Patents, along with Copyrights, Trademarks, Trade Secrets, and Rights of Publicity, are one of the five areas of practice that we call intellectual property law. It protects inventions, systems, methods, processes, and certain types of plants. Therefore, it’s not a surprise that we are at the point where the courts and legislators are being pushed into redefining what constitutes an “inventor” and how IP rights are allocated in the AI space. Is there a relationship between AI and Patents? Should there be?

What is a Patent?

A patent is a limited legal right granted to an inventor of a nonobvious, novel, and useful discovery or invention. A patent grants an inventor the right to exclude others from exploiting, using, manufacturing, making, or selling a patented work for a specified period of time. Typically, a patent lasts for 20-years, however that depends on the type of patent and when the application was filed.

Elements of a Patent.

  • Novel: The invention must be new, not previously known or used.
  • Non-obvious: The invention should not be obvious to someone skilled in the relevant field.
  • Utility: The invention must have a practical or useful application.
AI and Patents.

A recent groundbreaking case is challenging the way we define IP ownership, especially regarding artificial intelligence. The case is Thaler v. Vidal and its central issue is whether a non-human, computer-generated creator of an invention can own the patent in that invention. Professor Stephen Thaler, a Missouri-based inventor and Artificial Intelligence researcher, has become the catalyst for opening up the conversation. There have been many scholarly articles written about this case. His effort to get U.S. courts, the United States Patent and Trademark Office (USPTO), and the United States Copyright Office to allow an artificially intelligent (AI) creator to own intellectual property as so far met with a resounding NO!  With the filing of a number of lawsuits in the European Union, Australia, and the United States, he contends that content created by his AI system, DABUS, should be deemed the inventor of its computer-generated inventions. DABUS stands for “Device for the Autonomous Bootstrapping of Unified Sentience.”  
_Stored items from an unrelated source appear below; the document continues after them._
N 10.019 18.73 7.6
N -1.274 3.636 7.729
N 1.275 3.636 7.729
B 0.001 4.341 7.684
C 11.248 19.378 7.858
B 1.371 2.223 7.977
B 21.125 2.223 7.977
P 0.001 1.334 8.935

A slab (B80CN80P, charge -1), relaxed in HSE06:
162
Lattice="22.4557 0 0 -11.2278 19.4472 0 0 0 16" pbc="T T F"
B 9.978 -0.002 7.069
B 12.478 -0.002 7.075
N 7.483 1.439 7.115
N 9.979 1.44 7.069
N 12.477 1.44 7.072
N 14.973 1.439 7.121
B 8.728 2.158 7.092
B 11.228 2.159 7.07
B 13.728 2.158 7.094
N 8.731 3.601 7.099
N 11.228 3.601 7.074
N 13.725 3.6 7.095
B 7.479 4.319 7.138
B 9.978 4.32 7.088
B 12.478 4.32 7.084
B 14.977 4.318 7.13
N 7.484 5.762 7.142
N 9.98 5.762 7.096
N 12.476 5.762 7.09
N 14.973 5.762 7.127
B 8.73 6.482 7.119
B 11.228 6.483 7.095
B 13.726 6.482 7.106
N 8.732 7.924 7.125
N 11.228 7.924 7.103
N 13.724 7.924 7.107
N 16.22 7.923 7.143
B 7.483 8.645 7.143
B 9.98 8.646 7.118
B 12.476 8.646 7.107
B 14.973 8.644 7.121
N -4.989 10.084 7.138
N 7.485 10.086 7.144
N 9.98 10.087 7.128
N 12.476 10.087 7.116
N 14.971 10.086 7.117
B -6.237 10.807 7.124
B -3.741 10.803 7.143
B 8.733 10.81 7.142
B 11.228 10.812 7.13
B 13.723 10.81 7.121
N -6.238 12.247 7.12
N -3.742 12.244 7.12
N -1.247 12.243 7.133
N 1.247 12.243 7.142
N 3.742 12.244 7.144
N 13.723 12.249 7.133
B -7.487 12.974 7.133
B -4.991 12.967 7.116
B -2.495 12.964 7.116
B 0 12.963 7.126
B 2.495 12.964 7.135
B 4.991 12.967 7.146
N -4.99 14.406 7.113
N -2.495 14.404 7.097
N 0 14.404 7.101
N 2.494 14.404 7.118
N 4.99 14.406 7.145
B -6.24 15.132 7.14
B -3.744 15.126 7.102
B -1.248 15.125 7.09
B 1.248 15.125 7.102
B 3.744 15.126 7.129
N -3.742 16.565 7.099
N -1.247 16.565 7.076
N 1.247 16.565 7.086
N 3.742 16.565 7.124
B -4.995 17.287 7.135
B -2.497 17.286 7.083
B 0 17.285 7.074
B 2.497 17.286 7.1
N -4.994 18.726 7.147
N -2.497 18.726 7.079
N 0 18.726 7.065
N 2.497 18.726 7.092
B -3.75 19.445 7.111
B 3.75 19.445 7.124
N 4.988 1.438 7.225
N 17.467 1.438 7.232
B 6.229 2.156 7.169
B 16.227 2.156 7.172
N 6.235 3.6 7.178
N 16.221 3.6 7.174
B 4.982 4.316 7.248
B 17.474 4.316 7.242
N 4.988 5.761 7.225
N 17.468 5.761 7.214
B -3.737 6.477 7.249
B 6.233 6.48 7.175
B 16.223 6.48 7.159
N -3.741 7.921 7.205
N 3.741 7.921 7.214
N 6.236 7.923 7.163
B -4.987 8.642 7.161
B -2.492 8.639 7.216
B 0 8.638 7.249
B 2.492 8.638 7.222
B 4.987 8.642 7.177
N -2.494 10.082 7.172
N 0 10.082 7.195
N 2.494 10.082 7.181
N 4.989 10.084 7.159
B -1.247 10.801 7.168
B 1.247 10.801 7.174
B 3.741 10.803 7.16
B 6.237 10.807 7.15
N 6.238 12.247 7.151
N 8.733 12.249 7.156
N 11.228 12.25 7.15
B 7.487 12.974 7.162
B 9.981 12.977 7.169
B 12.475 12.977 7.157
N -7.487 14.412 7.151
N 7.487 14.412 7.179
N 9.98 14.412 7.202
N 12.476 14.412 7.191
B -8.738 15.145 7.194
B 6.24 15.131 7.169
B 8.738 15.144 7.213
B 11.228 15.145 7.227
N -8.736 16.58 7.244
N -6.237 16.567 7.16
N 6.237 16.567 7.186
B -7.491 17.294 7.229
B 4.995 17.287 7.159
B 7.491 17.293 7.249
N 4.994 18.725 7.166
B -6.253 19.443 7.222
B 6.253 19.442 7.236
N 3.744 3.601 7.348
N 18.713 3.601 7.346
N -2.494 5.76 7.334
N 2.494 5.761 7.338
B 3.737 6.477 7.257
N -1.246 7.92 7.271
N 1.246 7.919 7.272
N 8.736 16.579 7.26
N 11.228 16.569 7.295
B -9.99 17.317 7.331
B 9.991 17.317 7.339
N -7.492 18.725 7.291
N 7.492 18.725 7.306
B 3.736 2.153 7.352
B 18.72 2.153 7.355
B -2.489 4.314 7.427
B 2.489 4.314 7.43
N 0 5.756 7.438
B -1.244 6.474 7.352
B 1.244 6.474 7.353
N -10.006 18.741 7.432
N 10.006 18.741 7.437
B -8.755 19.443 7.436
B 8.755 19.443 7.445
C 0 0.068 7.516
N 2.51 1.44 7.522
N 19.946 1.44 7.527
N -1.259 3.604 7.634
N 1.259 3.604 7.634
B 0 4.309 7.602
B 1.316 2.168 7.891
B 21.141 2.169 7.893
P 0.002 1.249 8.935

A slab (B80CN80P, charge -2, net moment 1 μB), relaxed in r2SCAN+rVV10:
162
Lattice="22.4948 0 0 -11.2474 19.4811 0 0 0 16" pbc="T T F"
B 9.996 -0.002 7.08
B 12.5 -0.002 7.08
N 7.496 1.441 7.123
N 9.997 1.442 7.079
N 12.498 1.442 7.078
N 14.999 1.441 7.121
B 8.744 2.162 7.098
B 11.248 2.162 7.077
B 13.751 2.162 7.097
N 8.746 3.606 7.1
N 11.248 3.607 7.078
N 13.749 3.606 7.099
B 7.493 4.326 7.132
B 9.996 4.327 7.088
B 12.499 4.327 7.088
B 15.002 4.326 7.131
N 7.497 5.771 7.13
N 9.997 5.772 7.093
N 12.498 5.772 7.092
N 14.999 5.771 7.129
B 8.746 6.493 7.11
B 11.248 6.494 7.093
B 13.75 6.493 7.109
N 6.248 7.936 7.146
N 8.747 7.937 7.112
N 11.248 7.938 7.1
N 13.748 7.937 7.111
N 16.248 7.936 7.144
B 7.497 8.659 7.126
B 9.997 8.661 7.109
B 12.498 8.661 7.108
B 14.999 8.659 7.125
N -4.998 10.101 7.142
N 4.999 10.101 7.143
N 7.498 10.103 7.126
N 9.998 10.104 7.119
N 12.498 10.104 7.119
N 14.997 10.103 7.125
B -6.248 10.825 7.132
B -3.748 10.822 7.144
B 3.748 10.822 7.145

Last April, the U.S. Supreme Court declined to grant certiorari to hear Professor Thaler’s challenge to the USPTO’s refusal to issue patents that Professor Thaler’s AI system created. As it currently stands, the law provides that copyrightable content and patentable inventions can only be deemed created by human beings, not computer-generated inventors. For that reason, Professor Thaler’s AI system, Dabus, could not be considered the creator of any invention. 

What Does This Mean for Future AI Related Patents?

It means that until the high court agrees to address the issue or Congress agrees to create a statutory remedy, the current law stands. That only a natural person can be the creator of an invention. The outcome of this case has significant implications. It means lower federal court rulings stand. This decision reaffirms the traditional view that intellectual property creation is a human-centric activity. The ruling emphasizes that, as of now, AI cannot hold patents because it cannot legally be an inventor.

Impact on Human Inventors.

For human inventors, this ruling offers good news. First it means a human creativity and ingenuity remain at the forefront of patentable inventions. In a new examination guide recently published by the USPTO, the government clarifies when a patent can be granted for an AI generated invention.  The USPTO provides while an AI tool cannot, itself own an invention, AI assisted inventions created by human hands can be protected by a patent.

What is the Take Away?

While AI cannot be the sole owner of an invention, AI can assist in the creation of an invention and potentially be eligible for patent protection.